Miwon Kwon’s discussion of DeLillo’s Valparaiso helped me better understand the play, though I’m still not convinced it would succeed [...]

By Sara

Miwon Kwon’s discussion of DeLillo’s Valparaiso helped me better understand the play, though I’m still not convinced it would succeed theatrically. That is, it’s a very academic play with scenarios that already feel dated.

The way Kwon describes it, though, Michael Majeski’s physical journey to Valparaiso leads him to a journey of self-discovery where he, along with input from his wife and surrounding reporters, re-constructs himself. The mistaken journey to South America destabilized his identity to such a degree that he begins to define himself through memorized and repeated lines as well as taking in “help” from the ever-present media:
Michael: …What is going on?
Interviewer: Where am I?
Michael: Who am I?
Interviewer: How did I get here? (16)

I wonder about the relationship between Michael and his wife, Livia. At one point he describes their making love before the trip. The description is both dreamy and anonymous. On Delfina’s talk-show, after the trip they again describe sex, though now it is “sex the way it sounds…the syllable. Hard and tight.” There is no haziness, no fuzzy borders, and yet they still have no real sense of self. Livia is “a little bit of everything around [her]” (71). Michael’s life has become a literal open book. He’s aware that the (physical) journey, being in the wrong/right place as Kwon describes, has taken effect, but it’s unclear if the effect turns out positively or negatively. Michael believes “there’s something in the symmetry of my mistake that shakes the heart and approaches a condition of wonder” (75). Not even their unborn baby is really connected to either of them. It’s interesting to note, too, that Michael still refers to the trip as a “mistake.” It was not supposed to happen.
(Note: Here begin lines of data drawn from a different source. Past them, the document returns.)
{"compound": "K2NaAlF6", "space_group": "Fm-3m", "system": "-0.75% biaxial strain in the (111) plane", "method": "HSE06@PBE", "theoretical band gap [eV]": 9.46}
{"compound": "Ge2As2Te5", "space_group": "P-3m1", "system": "+1.5% uniaxial strain along [11-20]", "method": "HSE06@PBE", "remark": "doubtful: the k-points may have missed a band edge, or a crossing of bands", "theoretical band gap [eV]": 0.50}
{"compound": "titanium sulfide TiS2", "system": "two-dimensional crystal", "method": "HSE06", "theoretical band gap [eV]": 0.78}
{"compound": "ordered In0.5Ga0.5S", "system": "two-dimensional crystal, +3% biaxial strain in its plane", "method": "r2SCAN", "theoretical band gap [eV]": 1.75}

Within DFT (r2SCAN), silicon on the carbon site in WTaC [P3m1] (1-in-9 replacement) is found to have a lattice constant a of 3.125 Å, a lattice constant c of 4.784 Å, a mean distance from the doped site to its 6 nearest neighbours of 2.350 Å and a change in volume per atom of 3.123 %.

Within PBE+D3(BJ), Sb2SeTe2 [R3m] is found to have a lattice constant a of 4.185 Å, a lattice constant c of 29.04 Å, a density of 6.533 g/cm³, a mean distance to the nearest neighbour of 2.948 Å and a mean spacing of the layers of 9.678 Å.

When InMo3Se3 (P63/m) is measured, a = 8.835, c = 4.492 Å (Tl2Mo6Se6 type, single crystal, X-ray diffraction). InMo3Se3 [P6_3/m] was studied in DFT-PBEsol, where its lattice constant a equals 8.747 Å, its lattice constant c equals 4.475 Å, its density equals 7.163 g/cm³, its mean distance to the nearest neighbour equals 2.692 Å and its shortest distance between two atoms equals 2.590 Å.

Phosphorus on the sulfur site (next to 6 Cd) in Cd3MgS4 [P2_1/m] (1-in-16 replacement) was studied in DFT-PBEsol, where its lattice constant a equals 6.538 Å, its lattice constant b equals 3.775 Å, its lattice constant c equals 12.64 Å, its mean distance from the doped site to its 6 nearest neighbours equals 2.677 Å and its change in volume per atom equals 0.033 %.

When PdSr2O3 (Immm) is measured, a = 3.978, b = 3.531, c = 12.824 Å (orthorhombic Sr2CuO3 type, 295 K, powder XRD, on the paper's own axes) and the density is 6.06 g/cm³ (X-ray density, X-ray powder diffraction). PdSr2O3 [Immm] was studied in DFT (r2SCAN), where its lattice constant a equals 3.539 Å, its lattice constant b equals 4.005 Å, its lattice constant c equals 12.82 Å, its density equals 6.022 g/cm³, its mean distance to the nearest neighbour equals 2.176 Å and its shortest distance between two atoms equals 2.002 Å.

Within DFT-PBE, aluminum on the germanium site in cristobalite-type germanium dioxide [P4_12_12] (1-in-8 replacement) is found to have a lattice constant a of 5.154 Å, a lattice constant c of 7.271 Å, a mean distance from the doped site to its 4 nearest neighbours of 1.770 Å and a change in volume per atom of 2.327 %.

Within DFT-PBEsol, Al2GaInP4 [R3m] is found to have a lattice constant a of 3.933 Å and a lattice constant c of 38.59 Å.

Nitrogen on the oxygen site (1-fold site) in tetragonal lead titanate (8.33% N doping) was studied in DFT-PBE, where its lattice constant a equals 3.824 Å, its lattice constant c equals 4.758 Å, its mean distance from the doped site to its nearest neighbour equals 1.830 Å and its change in volume per atom equals -1.188 %.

In addition to the trip, the media also accounts for the disruption and destabilization of Michael’s (and Livia’s?) identity. Although they are both willing to give interviews and offer “some numbers you can call…if any additional questions come to mind,” at some point Delfina and her crew take over (18). They seem to feed on Michael’s shattered sense of self:
Teddy: We need to know everything. We need to show everything.
Delfina: Because eveything’s accessible. (90)

Towards the end of the interview, there is an interesting turnaround and Delfina becomes, if briefly, the subject of Michael’s interrogation. (”How do you tell the difference between identity and desperation?” 93). All we learn, though, is how she has sacrificed her self to the station, to the viewers, that each time they leave her, she approaches a little closer to death (and hell) (94).

That proximity to death that is echoed in the reveal of Michael’s experience in the bathroom of the airplane. The “mistake” of having gone to the wrong place, and a place so wrong, so out-of-place that there is no explanation, that nearly kills him on the plane and later shatters him beyond recognition. It is almost with compassion that Delfina helps to strangle him.

In the rest of Kwon’s article, I found her discussion of Jameson’s description of the Westin Bonaventure Hotel most interesting. While I can imagine a similar kind of feeling on-line, it’s almost unbelievable to image a physical place where “there remains no vantage from which to take in a perspective” (37). I wish she drew a more direct line between the economic environment and the creation of “a new spatial paradigm” beyond simply, capitalism creates a sense of disorientation (38). It makes me want to hear about positive results from capitalism. (Could there be some positive effect from the “production of difference?” Our willingness to pay for unique-ness aside, there is something to recognizing difference, right?)